**Exercise requirements**:
According to the passage on the decline of medieval philosophy, in what technical subject, named specifically, were the nominalists now specialized?
(Document section begins)
The Scotists did not stop in their tracks after the death of the master; they
continued to defend and elaborate, now attempting alliances with nominalists,
sometimes making anti-nominalist coalition by playing down their differences
with the Thomists. But the excitement of new synthesis did not appear. The
nominalists, loosely designated, were often very creative, by the standards of
modern analytical philosophy.^17 But they were now specialized in logic or other
technical subjects. Their work provided no strong focus for the intellectual
field, no vortices of emotional energy. The technical innovations did not
propagate very widely; they were no challenge to the image of the overpower-
ing masters, no visible alternative to Stagnation (B). And in time, because such
creativity does not attract followers, it cannot reproduce itself; it dries up, and
the situation begins indeed to approach Stagnation (A).^18 By the time of the
Renaissance, beginning in the 1400s in circles far outside the university world
which had sustained medieval intellectual life, there was genuine loss of ideas,
ignorance of what medieval philosophy was about. Duns Scotus, the Subtle
Doctor, was on his way to being caricatured as the “Dunce,” the stupid pupil
forced to sit in the corner wearing a “dunce cap.”
(Document section ends)
(Extracted information begins)
{"compound": "ZnCdGa4O8", "space_group": "C2/m", "method": "r2SCAN", "volume [Å³/atom]": 10.8}
{"compound": "Ni2CuGa", "space_group": "I4/mmm", "method": "PBEsol", "bulk modulus [GPa]": 193}
{"compound": "In4AlP4As", "space_group": "Imm2", "system": "-1.5% equibiaxial strain in (010)", "method": "r2SCAN", "volume [Å³/atom]": 24.6}
{"compound": "ZrAuCu4", "space_group": "F-43m", "method": "PBEsol", "phonon-limited resistivity at 300 K [μΩ cm]": 36.3}
{"compound": "BiBr3", "space_group": "C2/m", "method": "r²SCAN+rVV10", "density [g/cm³]": 5.280, "mean distance to the nearest neighbour [Å]": 2.873, "lattice constant a [Å]": 7.135, "lattice constant b [Å]": 12.35, "lattice constant c [Å]": 6.828, "β of the conventional cell [°]": 110.2, "experimental value": "BiBr3 (P21/c): density = 5720 kg/m³ (298 K)"}
{"compound": "Zr5TaIr2", "space_group": "P-4m2", "system": "at the lattice parameters of Ti5TaIr2", "method": "PBEsol", "density of states within about 0.2 eV of the Fermi level [states/eV per atom]": 0.824}
{"compound": "SrSe2", "space_group": "C2/c", "system": "at the lattice parameters of SrS2", "method": "M11-L", "calculated smallest direct gap [eV]": 1.220}
{"compound": "LaGaSi", "space_group": "C2/m", "method": "MACE-MPA-0 (machine-learned potential)", "formation energy [eV/atom]": -0.62}
{"compound": "Y4Te3S4", "space_group": "C2/m", "method": "r2SCAN", "volume [Å³/atom]": 27.9}
{"compound": "β-tin", "system": "uniaxial strain ∥ [100]: -3.6%", "method": "GFN1-xTB (tight binding)", "remark": "doubtful", "volume [Å³/atom]": 22.9, "experimental value": "unstrained Sn (I41/amd): volume = 27.05 Å³/atom (diffraction)"}
{"compound": "BAl4As4Sb", "space_group": "I-4m2", "system": "under +3% shear between [100] and [001]", "method": "r2SCAN", "energy relative to the unstrained cell [meV/atom]": 3.409, "shear stress [GPa]": 1.640}
{"compound": "Sr2Pt2In", "space_group": "Immm", "method": "HSE06", "calculated band gap [eV]": 0.00}
{"compound": "MgAgAs-type TiPtGe", "system": "+3% equibiaxial strain in (110)", "method": "WC", "calculated smallest direct gap [eV]": 1.343}
{"compound": "Hg3CdSeTe3", "space_group": "Pmm2", "method": "SOGGA", "shear modulus (Hill average) [GPa]": 13.70, "Young's modulus (Hill average) [GPa]": 37.32, "Poisson's ratio (Hill average)": 0.362, "longitudinal speed of sound in a polycrystal [km/s]": 2.912, "transverse speed of sound in a polycrystal [km/s]": 1.353, "elastic Debye temperature [K]": 142.0}
{"compound": "BaTa2O6 (barium metatantalate)", "space_group": "P-31m", "system": "-1.5% equibiaxial strain in (11-20)", "method": "HSE06", "calculated smallest direct gap [eV]": 6.078, "experimental value": "unstrained BaTa2O6 (tetragonal, P4/mbm): band gap = 3.8 eV"}
{"compound": "Sr3Se2Te", "space_group": "P-3m1", "system": "at the lattice parameters of Ba3Se2Te", "method": "r2SCAN", "mean distance to the nearest neighbour [Å]": 3.370, "mean distance from the Sr site to its 6 nearest neighbours [Å]": 3.392}
{"compound": "MgZn4SSe4", "space_group": "R3m", "system": "at p = 1.5 GPa", "method": "PBEsol", "remark": "without LO-TO splitting", "highest zone-center phonon frequency [cm-1]": 345}
{"compound": "CdHg3Se2Te2", "space_group": "Cmm2", "method": "revM06", "calculated smallest direct gap [eV]": 1.506}
{"compound": "La3O4I", "space_group": "P4/mmm", "method": "SG4", "shear modulus (Hill average) [GPa]": 30.28, "Young's modulus (Hill average) [GPa]": 77.20, "elastic constant C11 [GPa]": 148.9, "elastic constant C12 [GPa]": 52.15, "elastic constant C13 [GPa]": 25.21}
{"compound": "Ca3WO6 (tricalcium tungstate)", "space_group": "C2/m", "system": "uniaxial strain ∥ [100]: -1.5%", "method": "HSE06", "calculated smallest direct gap [eV]": 4.647}
{"compound": "SrCd2Bi2", "space_group": "C2/m", "system": "at the lattice parameters of SrZn2Bi2", "method": "PBEsol", "remark": "without LO-TO splitting", "highest zone-center phonon frequency [cm-1]": 136}
{"compound": "TaMo5Ir2", "space_group": "P-4m2", "method": "rVV10", "density of states within about 0.2 eV of the Fermi level [states/eV per atom]": 1.113}
{"compound": "Ga2Al2As3Bi", "space_group": "Cmm2", "method": "PET-OMAD-S (machine-learned potential)", "volume [Å³/atom]": 24.9}
{"compound": "MgZnO2", "space_group": "P-4m2", "system": "+2% equibiaxial strain in (001)", "method": "r2SCAN", "volume [Å³/atom]": 11.9}
{"compound": "HgZn3Se4", "space_group": "R3m", "method": "LDA", "remark": "doubtful: the gap is so narrow that the bands may be crossed or inverted", "calculated smallest direct gap [eV]": 0.127}
{"compound": "K2BaPtO4", "space_group": "I-4m2", "method": "optB88-vdW", "density of states within about 0.2 eV of the Fermi level [states/eV per atom]": 1.439}
{"compound": "Si4GeC3", "space_group": "P-43m", "system": "-1.6% equibiaxial strain in (001)", "method": "HSE06", "calculated band gap [eV]": 0.00}
{"compound": "Al5As2P3", "space_group": "R3m", "method": "PBEsol", "mean electron effective mass [m_e]": 0.32}
{"compound": "Co2B", "space_group": "I4/mcm", "method": "SCAN", "calculated band gap [eV]": 0.00, "experimental value": "band gap = 0 eV (a metal, no gap)"}
{"compound": "Ir5Ru", "space_group": "P4/mmm", "method": "LDA", "calculated band gap [eV]": 0.00}
{"compound": "CuAl", "space_group": "Pmma", "method": "r2SCAN", "transverse speed of sound in a polycrystal [km/s]": 3.218, "elastic Debye temperature [K]": 455.5}
{"compound": "Ti5MoN6", "space_group": "P-62m", "method": "optB88-vdW", "net magnetic moment [μB/atom]": 0.20}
(Extracted information ends)
**Exercise output**:
Logic